Your task> Extract the complete data exactly as given.

Dataset extract>
------------------------------------------------------------------------

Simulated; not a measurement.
{"formula": "K2Ti2Se5", "space_group": "C2/c", "property": "Bader charges", "method": {"name": "r²SCAN+rVV10, with Bader's analysis of the density", "program": "our DFT code", "known_error": "In our tests on over 100 crystals, our DFT code's and VASP's mean charges of an element differed by 0.01 e in the median, and by about 0.3 e at most, in perchlorates, where our DFT code's match a calculation with all the electrons."}, "notes": ["Sites are numbered by element in the order of the structure's list, and are given only where an element's atoms differ by 0.05 e or more.", "A Bader charge is not an oxidation state: in a salt it's usually smaller, and in an alloy it also counts how the atoms share the space.", "Our own script averages the atoms' charges, and gives any maximum of the density on a bond between two like atoms of a non-metal or metalloid to those atoms.", "The remaining notes are on the crystal's structure and ground state.", "The gap in r²SCAN+rVV10 is typically 20 to 30% too narrow, by our tests."], "structure": {"cell": {"a": 10.84, "b": 7.639, "c": 12.282, "beta": 108.1}, "sites": [["K", "8f", 0.2202, 0.1595, 0.3136], ["Ti", "8f", 0.097, 0.3461, 0.9419], ["Se", "4e", 0, 0.799, 0.25], ["Se", "8f", 0.0178, 0.3704, 0.1116], ["Se", "8f", 0.1903, 0.0476, 0.0363]], "relaxed_in": "r²SCAN+rVV10", "starting_structure": "a calculated one from the Open Quantum Materials Database"}, "values": {"mean_charges_e": {"K": 0.81, "Ti": 1.71, "Se": -1.01}, "charges_of_unlike_sites_e": {"Se1": -1.09, "Se2": -1.0, "Se3": -0.98}, "mean_basin_volumes_Å3": {"K": 20.9, "Ti": 10.6, "Se": 35.7}}, "ground_state": {"method": "r²SCAN+rVV10", "program": "our DFT code", "energy_above_hull_meV_per_atom": 23, "magnetic_order": "none"}, "run_times": {"this_property": ["Our DFT code, r²SCAN+rVV10 single point with Bader charges (18 atoms, 96 k-points): 33 s on 16 vCPUs (Intel Xeon)."]}}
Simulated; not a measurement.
{"formula": "K2SnAs2O6", "space_group": "P-3m1", "property": "spin–orbit splittings at the band edges", "method": {"name": "r²SCAN with spin–orbit coupling", "program": "dft", "known_error": "In our tests on 11 semiconductors with no atom heavier than tellurium, r²SCAN's split-off energies were typically 5% under the measured ones (in Carrier and Wei, arXiv:cond-mat/0403409), while its gaps are usually too narrow, and its spin splittings have had only one test against measurement (Sakano et al., arXiv:1205.3005)."}, "notes": ["The bands, and so the gap, were made self-consistent with spin–orbit coupling, with no atom moved.", "The crystal has an inversion, which with time reversal keeps every level twofold, so no band's spins are split.", "Coordinates of k are in the reciprocal axes of the conventional cell.", "The remaining notes are on the crystal's structure and ground state.", "The gap in r²SCAN is typically 20 to 30% too narrow, by our tests."], "values": {"r²SCAN_gap_without_the_coupling_eV": 3.35, "r²SCAN_gap_with_the_coupling_eV": 3.36, "valence_top_at": "H", "conduction_bottom_at": "near k = (0, 0, 0.17)", "valence_spin_splitting_meV": 0, "valence_spin_splitting_coefficient_α_eV_Å": 0, "conduction_spin_splitting_meV": 0, "conduction_spin_splitting_coefficient_α_eV_Å": 0}, "structure": {"cell": {"a": 5.579, "c": 6.389}, "sites": [["K", "2d", "1/3", "2/3", 0.4149], ["Sn", "1a", 0, 0, 0], ["As", "2d", "1/3", "2/3", 0.9328], ["O", "6i", 0.1719, 0.8281, 0.7987]], "relaxed_in": "r²SCAN", "starting_structure": "a calculated one, made by putting other elements into a structure from the Materials Project or the Crystallography Open Database and relaxing it with the learned potential PET-OMat"}, "ground_state": {"method": "r²SCAN", "program": "dft", "energy_above_hull_meV_per_atom": 32, "magnetic_order": "none"}, "notes_on_the_results": {"notes": ["Without the coupling, neither edge is a threefold level that lies clear of the other bands, so no split-off energy is given."]}, "run_times": {"this_property": ["r²SCAN+SOC single point with band energies (11 atoms, 4×4×4 k-mesh, with a search for the band edges over many further k-points): 8 s on 16 vCPUs (Intel Xeon)."]}}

------------------------------------------------------------------------

Your solution>
Simulated; not a measurement.
{"formula": "K2Ti2Se5", "space_group": "C2/c", "property": "Bader charges", "method": {"name": "r²SCAN+rVV10, with Bader's analysis of the density", "program": "our DFT code", "known_error": "In our tests on over 100 crystals, our DFT code's and VASP's mean charges of an element differed by 0.01 e in the median, and by about 0.3 e at most, in perchlorates, where our DFT code's match a calculation with all the electrons."}, "notes": ["Sites are numbered by element in the order of the structure's list, and are given only where an element's atoms differ by 0.05 e or more.", "A Bader charge is not an oxidation state: in a salt it's usually smaller, and in an alloy it also counts how the atoms share the space.", "Our own script averages the atoms' charges, and gives any maximum of the density on a bond between two like atoms of a non-metal or metalloid to those atoms.", "The remaining notes are on the crystal's structure and ground state.", "The gap in r²SCAN+rVV10 is typically 20 to 30% too narrow, by our tests."], "structure": {"cell": {"a": 10.84, "b": 7.639, "c": 12.282, "beta": 108.1}, "sites": [["K", "8f", 0.2202, 0.1595, 0.3136], ["Ti", "8f", 0.097, 0.3461, 0.9419], ["Se", "4e", 0, 0.799, 0.25], ["Se", "8f", 0.0178, 0.3704, 0.1116], ["Se", "8f", 0.1903, 0.0476, 0.0363]], "relaxed_in": "r²SCAN+rVV10", "starting_structure": "a calculated one from the Open Quantum Materials Database"}, "values": {"mean_charges_e": {"K": 0.81, "Ti": 1.71, "Se": -1.01}, "charges_of_unlike_sites_e": {"Se1": -1.09, "Se2": -1.0, "Se3": -0.98}, "mean_basin_volumes_Å3": {"K": 20.9, "Ti": 10.6, "Se": 35.7}}, "ground_state": {"method": "r²SCAN+rVV10", "program": "our DFT code", "energy_above_hull_meV_per_atom": 23, "magnetic_order": "none"}, "run_times": {"this_property": ["Our DFT code, r²SCAN+rVV10 single point with Bader charges (18 atoms, 96 k-points): 33 s on 16 vCPUs (Intel Xeon)."]}}
Simulated; not a measurement.
{"formula": "K2SnAs2O6", "space_group": "P-3m1", "property": "spin–orbit splittings at the band edges", "method": {"name": "r²SCAN with spin–orbit coupling", "program": "dft", "known_error": "In our tests on 11 semiconductors with no atom heavier than tellurium, r²SCAN's split-off energies were typically 5% under the measured ones (in Carrier and Wei, arXiv:cond-mat/0403409), while its gaps are usually too narrow, and its spin splittings have had only one test against measurement (Sakano et al., arXiv:1205.3005)."}, "notes": ["The bands, and so the gap, were made self-consistent with spin–orbit coupling, with no atom moved.", "The crystal has an inversion, which with time reversal keeps every level twofold, so no band's spins are split.", "Coordinates of k are in the reciprocal axes of the conventional cell.", "The remaining notes are on the crystal's structure and ground state.", "The gap in r²SCAN is typically 20 to 30% too narrow, by our tests."], "values": {"r²SCAN_gap_without_the_coupling_eV": 3.35, "r²SCAN_gap_with_the_coupling_eV": 3.36, "valence_top_at": "H", "conduction_bottom_at": "near k = (0, 0, 0.17)", "valence_spin_splitting_meV": 0, "valence_spin_splitting_coefficient_α_eV_Å": 0, "conduction_spin_splitting_meV": 0, "conduction_spin_splitting_coefficient_α_eV_Å": 0}, "structure": {"cell": {"a": 5.579, "c": 6.389}, "sites": [["K", "2d", "1/3", "2/3", 0.4149], ["Sn", "1a", 0, 0, 0], ["As", "2d", "1/3", "2/3", 0.9328], ["O", "6i", 0.1719, 0.8281, 0.7987]], "relaxed_in": "r²SCAN", "starting_structure": "a calculated one, made by putting other elements into a structure from the Materials Project or the Crystallography Open Database and relaxing it with the learned potential PET-OMat"}, "ground_state": {"method": "r²SCAN", "program": "dft", "energy_above_hull_meV_per_atom": 32, "magnetic_order": "none"}, "notes_on_the_results": {"notes": ["Without the coupling, neither edge is a threefold level that lies clear of the other bands, so no split-off energy is given."]}, "run_times": {"this_property": ["r²SCAN+SOC single point with band energies (11 atoms, 4×4×4 k-mesh, with a search for the band edges over many further k-points): 8 s on 16 vCPUs (Intel Xeon)."]}}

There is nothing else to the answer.